Monday, February 11, 2008

Poisoning our own tree: how ham-handed “interrogations” sanctioned by the Bush Administration could set the 9/11 plotters free

For someone who doesn’t believe in capital punishment, I can be pretty inconsistent when it comes to the people responsible for 9/11. Personally, I yearn to reproduce for them the last moments of some of their victims who, their clothing on fire, leaped from 90th story windows of the World Trade Center to their deaths to escape the inferno in their offices.

In my heart of hearts I would wouldn’t mind seeing the 9/11 plotters taken up in a helicopter to a height of 90 stories, doused with kerosene, dangled from a rope, set on fire, and then dropped to some rocks or concrete below. I know better than actually to advocate this, and I do not advocate that you advocate this. Nevertheless, in the darkest and angriest recesses of my thoughts, I yearn to see an eye for an eye, a flame for a flame and a fall for a fall.

That said, if the rule of law still works in this country, the 9/11 plotters currently in custody not only may escape the death penalty but walk free as well. Thanks to the Bush administration’s stubborn and stupid reliance on waterboarding and possibly other forms of torture, they may be sent home to attempt another 9/11 all over again.

This all has to do with torture and a long-standing principle of law that “fruit from the poisoned tree” may not be introduced as evidence. In other words, any evidence obtained illegally, or any evidence found in a search prompted by illegally-obtained information, may not be used as in a trial. To do so violates constitutional law.

It has been known at least since 2004 that Khalid Shaikh Mohammed (left), one of the key 9/11 plotters in custody, was waterboarded.

Now, with charges finally being prepared against Mohammed, reportedly the mastermind of the 9/11 plot, and with the death penalty clearly on the table, a legal fight seems to be brewing that eventually may go all the way up to the Roberts Supreme Court.

When that finally happens, probably some years from now, it will be interesting to see which way the court goes.

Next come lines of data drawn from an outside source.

# Values estimated by a neural network for real and hypothetical materials (not calculations)

ML-r²SCAN gives crystalline W3VC4 on an amorphous HfO2 substrate (remark: a learned potential made the glass) a unrelaxed work of separation of 1.54 J/m².

ML-r²SCAN gives BaTa on an amorphous HfO2 substrate (remark: a learned potential made the glass) a unrelaxed work of separation of 2.33 J/m².

ML-r²SCAN gives crystalline MoGe on an amorphous Al2O3 substrate, with 2 interfacial O atoms per nm² (remark: a learned potential made the glass) a unrelaxed work of separation of 1.53 J/m².

ML-r²SCAN gives ScAg on an amorphous ZrO2 substrate (remark: a learned potential made the glass) a unrelaxed work of separation of 3.74 J/m².

ML-r²SCAN gives Ti3Re on amorphous HfO2 (remark: a learned potential made the glass) a unrelaxed work of separation of 3.78 J/m².

ML-r²SCAN predicts that MgW on an amorphous ZrO2 substrate (remark: a learned potential made the glass) has a unrelaxed work of separation of 2.13 J/m².

ML-r²SCAN gives crystalline Ni3W on an amorphous Al2O3 substrate (remark: a learned potential made the glass) a unrelaxed work of separation of 2.03 J/m².

ML-r²SCAN gives crystalline Zr3Sc on an amorphous HfO2 substrate, with 4.5 interfacial O atoms per nm² (remark: a learned potential made the glass) a unrelaxed work of separation of 3.71 J/m².

ML-r²SCAN gives PdSb on amorphous Al2O3 (remark: a learned potential made the glass) a unrelaxed work of separation of 0.17 J/m².

ML-r²SCAN gives crystalline TiMoN2 on an amorphous ZrO2 substrate (remark: a learned potential made the glass) a unrelaxed work of separation of 2.15 J/m².

ML-r²SCAN predicts that crystalline MoAlC2 on an amorphous HfO2 substrate (remark: a learned potential made the glass) has a unrelaxed work of separation of 2.41 J/m².

ML-r²SCAN gives PdCa on amorphous HfO2 (remark: a learned potential made the glass) a unrelaxed work of separation of 2.41 J/m².

ML-r²SCAN gives Be on an amorphous ZrO2 substrate, with 4.5 interfacial O atoms per nm² (remark: a learned potential made the glass) a unrelaxed work of separation of 3.53 J/m².

ML-r²SCAN gives MnMg on amorphous HfO2 (remark: a learned potential made the glass) a unrelaxed work of separation of 1.93 J/m².

ML-r²SCAN gives BeTi on an amorphous Al2O3 substrate, with 7 interfacial O atoms per nm² (remark: a learned potential made the glass) a unrelaxed work of separation of 2.38 J/m².

ML-r²SCAN gives largely disordered MgNi on an amorphous ZrO2 substrate, with 2 interfacial O atoms per nm² (remark: a learned potential made the glass) a unrelaxed work of separation of 3.84 J/m².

Machine-learning estimates for materials that may not exist (not calculations):

lithium carbodiimide (I4/mmm, No. 139), substitutional Pd impurity at the Li site (PdLi)
functional: ML-r2SCAN with HSE06 band edges
remark: further charges may be stable
trap depth Ec − Et (1+/0): 2.83 eV

Sc4GeTeO2 (P2/m, No. 10)
functional: ML-DFT (r2SCAN)
interband imaginary permittivity ε″ at 3 eV: 9.0

Np2ZnRb2Se6 (C2/m, No. 12)
functional: ML-r2SCAN+rVV10
ΔEf with SOC: -1.43 eV atom⁻¹

PtZn2 (Pbca), S on Zn's site, in the growth that favours it most
functional: ML-r2SCAN with HSE06 band edges
remark: further charges may be stable
formation energy in the -1 charge state with the Fermi level at the valence band maximum: 3.14 eV

CoMn3Sc2 (P63/mmc, No. 194)
functional: ML-DFT (r2SCAN)
TCW: -638 K

GeIrO4 (Pc, No. 7)
functional: ML-DFT (r2SCAN)
magnetic moment per atom: 0.000 μ_B/atom

Cu2AlCs2Te5O11 (C2, No. 5)
functional: ML-r2SCAN+U
largest atomic magnetic moment: 0.56 μB

Ba2B3C15 (P63/mmc)
functional: ML-DFT (r2SCAN)
interband imaginary permittivity ε″ at 5 eV: 2.67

Estimates, from a fitted model

# ML-estimated band gap energy [electron-volts]; ML-estimated T_m [K]
In1.9Ga0.1HgSe4 (I-4, tetragonal): 1.4 1120
Rb6Cl4O: 3.6 854
Ag4PbCl6: 3.0 642
Pt0.97S0.4Se1.6: 0.8 1228
CaZn2As1.8Sb0.2: 0.9 1452
MoO1.4S0.6: 1.7 1683
KPHgS4: 3.0 846
SnTl6As4F6: 1.3 717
Estimates, from a fitted model

For each compound: ML-estimated shear modulus [GPa]; ML-estimated volume per atom [Å³]
MgFe2F6, 39.8 11.74
ZrVNi, 45.3 15.73
YbSi3Ag, 46.1 18.31
La5Mg41, 24.0 25.2
molybdenum monocarbide (MoC), 238 10.25
BaTi4(VO4)6, 39.6 13.95
SnSi3Te4, 15.5 28.5
CaPb2, 14.4 29.9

Learned estimates of DFT results for possibly hypothetical materials.

At the ML-r²SCAN level, the (111) surface of Ca4SeS3 (Pm-3m) shows an ionization potential of 5.13 eV. According to ML-HSE, orthorhombic ZnSn2F6 (Fdd2) has an estimated band gap of 4.83 eV. According to ML-HSE, orthorhombic ordered Ba0.5Ca0.5O (Pna21) has an estimated band gap of 4.29 eV. At the ML-r²SCAN+rVV10 with HSE06 band edges level, F-43m ZnTe(111)A on P4/nmm LaOF(101) shows a valence offset (film less substrate) of 2.87 eV.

# Values estimated by a neural network for materials that may not exist (not simulated directly)

[ML-r²SCAN] trigonal Nd2Fe9Cu6Sn2 (space group P3): K0 = 111 GPa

tetragonal AgRhSrAs [P4/nmm, No. 129] | ML-r²SCAN | CIE L* 74
trigonal ordered ScAl0.25In1.75Au3 [P3m1, No. 156] | ML-r²SCAN | CIE L* 85
Sc3PtIrPdSn3 [P-6] | ML-r²SCAN | CIE L* 77
cubic ZnMnAlTi [F-43m, No. 216] | ML-r²SCAN | CIE L* 76
orthorhombic ZnCa3 [Pnma, No. 62] | ML-r²SCAN | CIE L* 88
Y2AgFe4Pt3 [P-4m2] | ML-r²SCAN | CIE L* 78
orthorhombic AlMg15 [Cmce, No. 64] | ML-r²SCAN | CIE L* 96
Ho5Tl3 [P63/mcm] | ML-r²SCAN | CIE L* 77
triclinic YSbPd2 [P1, No. 1] | ML-r²SCAN | CIE L* 75
hexagonal ZnNiAg [P-62m, No. 189] | ML-r²SCAN | CIE L* 81
cubic Au2PdZr [Fm-3m, No. 225] | ML-r²SCAN | CIE L* 70
BPt9Al2 [P4/mmm] | ML-r²SCAN | CIE L* 83
tetragonal Ru3Cu4Cr6ZnTi4 [P4/mmm, No. 123] | ML-r²SCAN | CIE L* 80
cubic Al6Ca [Pm-3m, No. 221] | ML-r²SCAN | CIE L* 87
monoclinic InCuPd4 [C2/m, No. 12] | ML-r²SCAN | CIE L* 81
monoclinic In4Au5Pd2 [P2/m, No. 10] | ML-r²SCAN | CIE L* 87
cubic PdMg8Sb2 [I-43m, No. 217] | ML-r²SCAN | CIE L* 82
trigonal Pd2SnCaSi2 [P-3m1, No. 164] | ML-r²SCAN | CIE L* 82
AuIn4S3 [Pmmn] | ML-r²SCAN+rVV10 | CIE L* 66
Zr9Ti8As2S3N2 [Pm] | ML-r²SCAN | CIE L* 78
trigonal GaSn2Sr3O9 [P-3m1, No. 164] | ML-r²SCAN+U | CIE L* 32
orthorhombic SmLiSi [Pnma, No. 62] | ML-r²SCAN | CIE L* 74
trigonal Zn2LaP2 [P-3m1, No. 164] | ML-r²SCAN | CIE L* 65
Sc2Rh12P7 [P-6] | ML-r²SCAN | CIE L* 76
tetragonal CuRhNiV [I-4m2, No. 119] | ML-r²SCAN | CIE L* 85
monoclinic Al4Rh2Y3 [C2/m, No. 12] | ML-r²SCAN | CIE L* 78
tetragonal Rh2NiHf3 [P4/mmm, No. 123] | ML-r²SCAN | CIE L* 70
tetragonal Zn2Ir4PdTi [P4/mmm, No. 123] | ML-r²SCAN | CIE L* 81
monoclinic Mn8Cr2Ge [C2/m, No. 12] | ML-r²SCAN | CIE L* 75
hexagonal PdZr3Y3Te2 [P-62m, No. 189] | ML-r²SCAN | CIE L* 76
monoclinic OsSn2O6 [P21/c, No. 14] | ML-r²SCAN | CIE L* 54
Ca3Zn16Ag4Ir8 [I4/mmm] | ML-r²SCAN | CIE L* 77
# Surrogate-model predictions for materials that may not exist

ML-r²SCAN run on MgFe2O3 (P63mc, No. 186), (10-10) slab finished: ionization potential (IP) = 3.3 eV
ML-r2SCAN+rVV10 run on Y3ScB12O24 (P21212, No. 18), (001) slab finished: ionization potential (IP) = 7.0 eV
ML-r²SCAN run on Li2TbYTe4 (C2/m, No. 12), (20-1) slab (remark: 4f levels left out) finished: ionization potential (IP) = 4.8 eV
ML-r²SCAN run on Na6GaSbO6 (I-43m, No. 217), (110) slab finished: ionization potential (IP) = 4.1 eV
ML-r²SCAN run on scheelite HfGeO4, (001) slab finished: ionization potential (IP) = 7.9 eV
ML-r²SCAN run on TmSi3BiTe3S3 (P21/m, No. 11), (011) slab (remark: 4f levels left out) finished: ionization potential (IP) = 5.1 eV
ML-r2SCAN+rVV10 run on Pb3MgS4 (I4/mmm), (114) surface finished: ionization potential (IP) = 4.5 eV
ML-r²SCAN run on CdAsO3Cl (C2, No. 5), (20-1) slab finished: ionization potential (IP) = 8.1 eV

As we’ve just noted, Federal rules of evidence exclude not only evidence obtained under torture, but also otherwise-legitimate evidence found thanks to information provided by someone who was tortured.

How will the court decide? Will it set the bastards free? Or will it trash the Constitution and the Bill of Rights to bring the accused plotters to their deaths? Justice? Or freedom? To my knowledge America has never had to choose between them before.

Now, thanks to the Bush Administration’s cavalier attitude toward both, the future of American freedom as well as the future of these accused killers is in doubt.